Rumsfeld’s personal contempt for many of the senior
generals and admirals who were promoted to top jobs during the
Clinton Administration is widely known. He was especially
critical of the Army, with its insistence on maintaining costly
mechanized divisions. In his off-the-cuff memoranda, or
“snowflakes,” as they’re called in the
Pentagon, he chafed about generals having “the
slows”—a reference to Lincoln’s
characterization of General George McClellan. “In those
conditions—an atmosphere of derision and
challenge—the senior officers do not offer their best
advice,” a high-ranking general who served for more than a
year under Rumsfeld said. One witness to a meeting recalled
Rumsfeld confronting General Eric Shinseki, the Army Chief of
Staff, in front of many junior officers. “He was looking at
the Chief and waving his hand,” the witness said,
“saying, ‘Are you getting this yet? Are you getting
this yet?’”
Gradually, Rumsfeld succeeded in replacing those officers in
senior Joint Staff positions who challenged his view. “All
the Joint Staff people now are handpicked, and churn out products
to make the Secretary of Defense happy,” the planner said.
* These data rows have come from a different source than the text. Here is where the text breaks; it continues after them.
We ran DFT-r2SCAN on AlZnAsS (No. 160) (+3% biaxial (101̄0) strain at constant perpendicular cell length) and found that its mean nearest-neighbor separation is 2.397 angstrom, its shortest center-to-vertex distance in the Al coordination polyhedron is 2.352 angstrom and its maximum distance from Al to its first-shell neighbors is 2.461 angstrom.
We ran DFT-r2SCAN on VCuO₃ (No. 63) and found that its lowest zone-centre optic mode frequency (negative when imaginary) is -101.3 1/cm.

Simulation summary

Calculations on the (100) CaNiSb<sub>2</sub> surface (P4/nmm) (d<sub>slab</sub> = 10.8 Å) with LDA (remark: doubtful: it includes the strain energy of another functional's geometry) yield a surface energy σ of 0.93 J m⁻².

Calculations on the (100) Ni<sub>5</sub>Ge surface (C2/m) (d<sub>slab</sub> = 7.4 Å) with PBEsol yield a surface energy σ of 2.55 J m⁻².

Calculations on the (010) Ca<sub>2</sub>ZrSnS<sub>6</sub> surface (P2<sub>1</sub>/c) (d<sub>slab</sub> = 7.0 Å) with PBEsol yield a surface energy σ of 0.59 J m⁻².

With PET-OMAD-S (machine-learned potential), we obtain for the (101) rutile-type CaCl<sub>2</sub> surface (d<sub>slab</sub> = 13.9 Å) (remark: doubtful: the cells may differ in a second way, such as a distortion that only some of them made, so their differences needn't come from the stated change) a surface energy σ of 0.30 J m⁻².

With SCAN, we obtain for the (010) AcLaS<sub>4</sub> surface (Cm) (d<sub>slab</sub> = 10.3 Å) (remark: doubtful: it includes the strain energy of another functional's geometry) a surface energy σ of 0.62 J m⁻².

With PBEsol, we obtain for the (110) TiNbVIr surface (F-43m) (d<sub>slab</sub> = 10.9 Å) a surface energy σ of 2.70 J m⁻².

Calculations on the (100) K<sub>2</sub>TlBr<sub>3</sub> surface (Immm) (d<sub>slab</sub> = 9.3 Å) with SevenNet-0 (machine-learned potential) yield a surface energy σ of 0.16 J m⁻².

With r2SCAN+SOC, we obtain for the (110) NbO-type WN surface (d<sub>slab</sub> = 6.7 Å) a surface energy σ of 3.61 J m⁻².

“They don’t make military judgments—they just
respond to his snowflakes.”
In the months leading up to the war, a split developed inside the
military, with the planners and their immediate superiors warning
that the war plan was dangerously thin on troops and mat?riel,
and the top generals—including General Tommy Franks, the
head of the U.S. Central Command, and Air Force General Richard
Myers, the chairman of the Joint Chiefs of Staff—supporting
Rumsfeld. After Turkey’s parliament astonished the war
planners in early March by denying the United States permission
to land the 4th Infantry Division in Turkey, Franks initially
argued that the war ought to be delayed until the troops could be
brought in by another route, a former intelligence official said.
“Rummy overruled him.”
Many of the present and former officials I spoke to were critical
of Franks for his perceived failure to stand up to his civilian
superiors. A former senator told me that Franks was widely seen
as a commander who “will do what he’s told.” A
former intelligence official asked, “Why didn’t he go
to the President?” A Pentagon official recalled that one
senior general used to prepare his deputies for meetings with
Rumsfeld by saying, “When you go in to talk to him,
you’ve got to be prepared to lay your stars on the table
and walk out. Otherwise, he’ll walk over you.”
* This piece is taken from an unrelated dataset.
Computed values

Task: estimate the r2SCAN+rVV10 result for a sheet of Hf5S8Se2 (C2/m) (1 layer).
Answer: cleaving energy 0.29 J m⁻²

Task: estimate the r2SCAN+D3(BJ) result for a two-dimensional crystal of ScTeSe₄ (C2/m) (2 layers).
Answer: cleaving energy 0.37 J m⁻²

In early February, according to a senior Pentagon official,
Rumsfeld appeared at the Army Commanders’ Conference, a
biannual business and social gathering of all the four-star
generals. Rumsfeld was invited to join the generals for dinner
and make a speech. All went well, the official told me, until
Rumsfeld, during a question-and-answer session, was asked about
his personal involvement in the deployment of combat units, in
some cases with only five or six days’ notice. To the
astonishment and anger of the generals, Rumsfeld denied
responsibility. “He said, ‘I wasn’t
involved,’” the official said. “‘It was
the Joint Staff.’”
“We thought it would be fence-mending, but it was a
disaster,” the official said of the dinner.
“Everybody knew he was looking at these deployment orders.
And for him to blame it on the Joint Staff—” The
official hesitated a moment, and then said, “It’s all
about Rummy and the truth.”
According to a dozen or so military men I spoke to, Rumsfeld
simply failed to anticipate the consequences of protracted
warfare. He put Army and Marine units in the field with few
reserves and an insufficient number of tanks and other armored
vehicles. (The military men say that the vehicles that they do
have have been pushed too far and are malfunctioning.) Supply
lines—inevitably, they say—have become overextended
and vulnerable to attack, creating shortages of fuel, water, and
ammunition. Pentagon officers spoke contemptuously of the
Administration’s optimistic press briefings.
“It’s a stalemate now,” the former intelligence
official told me. “It’s going to remain one only if
we can maintain our supply lines. The carriers are going to run
out of jdams”—the satellite-guided bombs that have
been striking targets in Baghdad and elsewhere with extraordinary
accuracy. Much of the supply of Tomahawk guided missiles has been
expended. “The Marines are worried as hell,” the
former intelligence official went on. “They’re all
committed, with no reserves, and they’ve never run the
lavs”—light armored vehicles—“as long and
as hard” as they have in Iraq. There are serious
maintenance problems as well. “The only hope is that they
can hold out until reinforcements come.”
The 4th Infantry Division—the Army’s most modern
mechanized division—whose equipment spent weeks waiting in
the Mediterranean before being diverted to the overtaxed American
port in Kuwait, is not expected to be operational until the end
of April. The 1st Cavalry Division, in Texas, is ready to ship
out, the planner said, but by sea it will take twenty-three days
to reach Kuwait. “All we have now is front-line
positions,” the former intelligence official told me.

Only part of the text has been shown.